If what you need is a replacement node, to increase the hardware specs I'd recommend an 'immediate node replacement' like described here: http://mrcalonso.com/cassandra-instantaneous-in-place-node-replacement/ 

Basically the process just rsyncs the relevant data (data + configuration) from one node to another and stop the old node and start the new one. As the configuration is all the same (just the ip will change) it joins the ring as if it was the old one. And there's no need for any bootstrapping.

BTW, are you using vnodes?


Carlos Alonso | Software Engineer | @calonso

On 3 November 2016 at 15:46, Oleksandr Shulgin <oleksandr.shulgin@zalando.de> wrote:
On Thu, Nov 3, 2016 at 2:32 PM, Mike Torra <mtorra@demandware.com> wrote:
Hi Alex - I do monitor sstable counts and pending compactions, but probably not closely enough. In 3/4 regions the cluster is running in, both counts are very high - ~30-40k sstables for one particular CF, and on many nodes >1k pending compactions.

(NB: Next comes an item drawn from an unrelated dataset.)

An In atom (bonded to 5 O; 3.36 Å from the defect) at interstitial H (charge +1; as a hydroxyl; nearest metals Zn at 2.3 Å, Zn at 2.6 Å, Zn at 2.7 Å, In at 2.8 Å and In at 2.8 Å) in amorphous In-Ga-Zn oxide (In:Ga:Zn = 4:2:3) was studied in HSE06 on r2SCAN geometries (remark: such values missed their lab check, which had only other elements; a learned potential made the glass; the sign means little, as η is near 1), where its quadrupole coupling C_Q of ¹¹⁵In equals 204 MHz. Within HSE, Ru on Al's site in alpha-Al2O3 [R-3c] (net spin 1 μB at charge -2 and 2 μB at charge -3, in a metastable form at charge -2) (remark: one charge is never the lowest (negative U); such energies were too low in their lab check) is found to have a vertical photoionization energy (electron release from charge -3) of 2.68 eV and a vertical emission energy if radiative (hole capture at charge -3) of 5.43 eV. Mn_i in t-zirconia was studied in DD-RSH-CAM (remark: a lower state may be missing; less sure for a partly filled d or f shell; an unsure finite-size correction; the carriers may be the host's own; a charge may not be stable; this method missed its lab check), where its transition level above valence band (+7/+6) equals 0.91 eV and its transition level below conduction band (+7/+6) equals 5.76 eV. An In atom (bonded to 6 O; to 5 O without the defect; 2.90 Å from the defect) at interstitial H (charge -1; as a hydroxyl; nearest metals Zn at 2.4 Å, Ga at 2.9 Å, In at 2.9 Å, In at 2.9 Å and In at 3.0 Å) in non-crystalline In–Ga–Zn oxide with [In]:[Ga]:[Zn] = 2:1:1 was studied in r²SCAN (remark: such values missed their lab check, which had only other elements; a learned potential made the glass; it may ionize in a larger cell; metals trap two of the electrons, and in HSE06 such forms are almost never as stable as charge +1), where its quadrupole coupling C_Q of ¹¹⁵In equals -307 MHz and its field-gradient asymmetry η equals 0.10. Within CCSD(T)//ωB97X-D3(BJ), the gas-phase ion-pair formation e⁻ + InMe(NH2)2 → In(NH2)2⁺ + CH3⁻ + e⁻ (remark: not checked against measurements) is found to have a thermochemical threshold energy at 0 K of 9.39 eV. N on Si's site next to Sn on Si's site in diamond cubic Si [Fd-3m] (in its lowest form at each charge) was studied in HSE, where its change in formation energy at a hydrostatic volume change of -1.5% (charge 0) equals -117 meV, its change in formation energy at a hydrostatic volume change of +1.5% (charge 0) equals 106 meV, its change in formation energy at -2% biaxial strain in the (001) plane in the most favourable orientation (charge 0) equals -240 meV, its change in formation energy at +2% biaxial strain in the (001) plane in the most favourable orientation (charge 0) equals 145 meV, its change in formation energy at -1% strain under uniaxial stress along [110] in the most favourable orientation (charge 0) equals -87 meV and its change in formation energy at +1% strain under uniaxial stress along [110] in the most favourable orientation (charge 0) equals -5 meV. Within DFT-LDA, a parallel bilayer of MoSe2 in AbA BcB stacking (sites lettered from the bottom, anions in capitals, in an applied vertical field D/ε0, positive upward, atoms held fixed) (remark: not checked against measurements) is found to have a calculated band gap at -2 V/nm of 1.115 eV, a calculated band gap at -1 V/nm of 1.116 eV, a calculated band gap at -0.4 V/nm of 1.114 eV, a calculated band gap at 0 V/nm of 1.111 eV, a calculated band gap at 0.4 V/nm of 1.106 eV and a calculated band gap at 1 V/nm of 1.098 eV. an O vacancy in a stack of amorphous HfO2 between TiN(001) electrodes (7.2 Å from the electrode's outer plane at interface 2, in the amorphous HfO2, at a site bonded to 3 Hf, 8.6×10¹³ per cm²) was studied in HSE (remark: one site in one model; only metastable here; another charge is nearly as low), where its charge state at the electrode's Fermi level equals 0.00 e, its number of Bader electrons that the electrode gains from the defect equals 0.05 and its shortest distance across the vacancy, Hf-Hf equals 3.09 Å.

It is generally a good idea to try to keep the number of pending compactions minimal.  We usually see it is close to zero on every node during normal operations and less than some tens during maintenance such as repair.

I had noticed this before, but I didn't have a good sense of what a "high" number for these values was.

I would say anything higher than 20 probably requires someone to have a look and over 1k is very troublesome.

It makes sense to me why this would cause the issues I've seen. After increasing concurrent_compactors and compaction_throughput_mb_per_sec (to 8 and 64mb, respectively), I'm starting to see those counts go down steadily. Hopefully that will resolve the OOM issues, but it looks like it will take a while for compactions to catch up.

Thanks for the suggestions, Alex

Welcome. :-)